In the Google Cloud Platform (GCP), quotas specify how many resources, such as central processing units (CPUs) and persistent disks (PDs), can be used by a Google Project at any given time. Quotas prevent unforeseen spikes in usage so resources are available to the community at all times. For information on quotas, including how to increase your quota, read on.
- How do I request a quota increase?
- Why do quotas matter in terra?
- When would I need to change quotas?
- How do I check my quotas?
- How much quota will I need?
How do I request a quota increase?
You can make quota requests by sending an email to firstname.lastname@example.org.
Please be sure to provide the following information:
- How many CPUs you will need at any given time
- How much persistent disk you will need
- How much (if any) SSD persistent disk you will need
Why do quotas matter in Terra?
Computational tasks define a tool used for analysis as well as the number of CPUs and persistent disks (PDs) needed to compute results. Workflows (aka methods) are run from within Workspaces, which are paid for by a Terra Google Billing Project.

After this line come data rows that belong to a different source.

Within ML-r2SCAN+rVV10, the (11-23) face of In3PS3 (R3m) is found to have a γ_surf of 0.61 J m⁻².

Within ML-DFT-r2SCAN, Hf4ScMnCu2Pd9 (P-3m1) is found to have an estimated band-gap energy of 0.00 eV.

Ge on the S site in Li2BiS3 (P-1) was studied in ML-r2SCAN with HSE06 band edges (remark: further charges may be stable), where its (-/0) thermodynamic transition level above the valence band edge equals 1.48 eV.

ML BiOI in contact with In(101) was studied in ML-r2SCAN+rVV10, where its unrelaxed work of adhesion equals 0.32 J m⁻².

amorphous Ga89Al11 oxide was studied in ML-r2SCAN+rVV10 (remark: a learned potential made the glass), where its ΔEf equals -2.14 eV per atom.

Within ML-DFT-r2SCAN, amorphous Ba59Ge12Se26Ti3 (remark: a learned potential made the glass) is found to have a static dielectric constant ε0 of 18.6.

the interface of ZnCdSe (Zn content 31.25%) with InAsP (P content 87.5%), strained to ZnTe (001) was studied in ML-HSE06 with spin–orbit coupling (remark: this method failed a lab check), where its VBO (first layer − the second layer) equals -0.47 eV.

LaAgO3 (R-3c) was studied in ML-r2SCAN+U, where its bulk modulus K equals 138 GPa.

Within ML-r2SCAN+rVV10, Cu(100) grown on BaAu2O4(112) (remark: this method failed a lab check) is found to have an interfacial work of separation of 2.74 J m⁻².

Ca3NiPd8 (R-3m) was studied in ML-r2SCAN+rVV10, where its ΔHf equals -0.52 eV per atom.

Within ML-r2SCAN+D4, the (01-11) face of As2Te (P-3m1) is found to have a workfunction of 4.55 eV.

Within ML-DFT-r2SCAN, the (100) face of NbO2F (P2_1/c) is found to have an ionisation energy of 8.99 eV.

Within ML-DFT-r2SCAN, HfW2O6 (Pbcn) is found to have a ΔHf of -2.56 eV per atom.

BaGa2Se4 (P2_1/c) was studied in ML-r2SCAN+rVV10, where its effective mass of electrons equals 0.44 m₀.

Within ML-r2SCAN and r2SCAN+rVV10, Mg2TiS4 (P-1) is found to have a static relative permittivity of 34.1.

Sr3PdBi2 (Pnma) (temperature: 300 K) was studied in ML-DFT-r2SCAN, where its κ_lat without phonon-isotope scattering equals 0.86 W m-1 K-1.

Formula  Symmetry  Method  Modulus of rigidity (G) [GPa]
Sr2GeSiSb4  P-1  ML-r²SCAN+rVV10  17.3
Rb2KScBr6  P21/c  ML-r²SCAN+rVV10  7.4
# Properties predicted by machine learning for known or invented materials (not simulated directly)

[ML-r²SCAN+rVV10] Pm-3m TaIr3(110) on P-3m1 SnS2(0001) (remark: this method failed a lab check): W_sep = 2.9 J m⁻²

Task: estimate the ML-r2SCAN result for non-crystalline S5Ta55W40 (remark: a learned potential made the glass; the modulus is about 15% above a fully relaxed glass's).
Answer: Young's modulus 173 GPa

Q: What does ML-r²SCAN with HSE06's shift give for amorphous Si42La37Al21 oxide (remark: a learned potential made the glass; this method failed a lab check)?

All workflows (or "methods") run from a workspace are affected by quotas on the Google Project.The Google project is tied to a Google billing account, which will be charged for data storage and compute costs. Google enforces default quotas for compute engine resources for Terra billing projects based on a user's billing reputation.
When would I need to change quotas?
You may experience one of the following after launching a workflow analysis if there is not enough quota:
- Tasks within your workflow will wait on quota availability. For example, if you requested 1,000 tasks with eight CPUs each, and your quotas allow 24 CPUs at once, you can only run three tasks at a time. Each subsequent task is queued.
- A task within your workflow may fail because it requested more resources than allowed by your quotas. For example, if you requested 60 CPUs in your task and your quota is capped at 24 CPUs at once, your workflow may fail to launch.
Please note that unless you are seeing errors, you do not need to update quotas - your analysis will simply run more slowly. If your analysis runs more slowly than you expect, or if you see errors/messages related to quota in your logs, you may want to request an increase.
How do I check my quotas?
If you are a Terra billing project Owner, you can check your Google projects quota at a URL like this: https://console.cloud.google.com/iam-admin/quotas?project where "project" is the name of your Terra billing project.
Here you'll see a long list of quotas for the project. In this example, the CPU quota in region "us-central1" is maxed out (the orange bar near 100%) and you'll need to request more Quota (see steps above):
Note that quotas are defined per region. To run your analysis across multiple regions (e.g. us-east1 and us-central1), you need to request larger quota in both.
Terra cares about the following Google Compute Engine API quotas:
- CPUs: how many CPUs you can use at once across all of your tasks
- Preemptible CPUs: the pool of CPUs that would only be used by preemptible instances. You can learn more about this quota here and about preemptible instances here.
- Persistent disk standard(GB): how much total disk non-SSD you can have attached at once to your task VMs
- Persistent disk SSD(GB): how much total SSD disk you can have attached at once to your task VMs
- Local SSD(GB): how much SSD is attached directly to the server running the task VMs. You can learn more here. Only applicable if you are using local SSD in your Task.
How much quota will I need?
The right amount of quota is a function of the number of workflows being launched, the number of concurrent tasks running within each workflow, and the resources being requested by those tasks.
To calculate the quota needed for the workflows, you need to do a bit of diving into your WDL to examine what it is doing.
For example, say we have a three-task WDL that will run on one to many samples. We need to look across these tasks to determine what the maximum amount of CPU and PD we expect to need at any given time.
- Task 1: uses 10 CPUs and 10GB of PD
- Task 2: uses 1 CPU, 1GB of PD and scatters 10-ways wide
- Task 3: uses 10 CPU, 10GB of PD and scatters 10-ways wide
In this example, tasks 1 and 2 are using the same amount of resources because task 2 scatters. Task 3, however, uses more resources than Task 1 or 2.
When running task 3 on ten samples at once, the task requests a total of 100 CPUs and 100GB of PD (due to scattering 10-ways wide) for one sample. Because we are running this on ten samples, we are trying to use ten times those resources at once -- 1000 CPUs and 1TB of persistent disk. If our current quota is set at 24 CPUs and 100GB of PD and we want this workflow to run as quickly as possible, we will need to make a request for at least 1000 CPUs and 1TB of PD.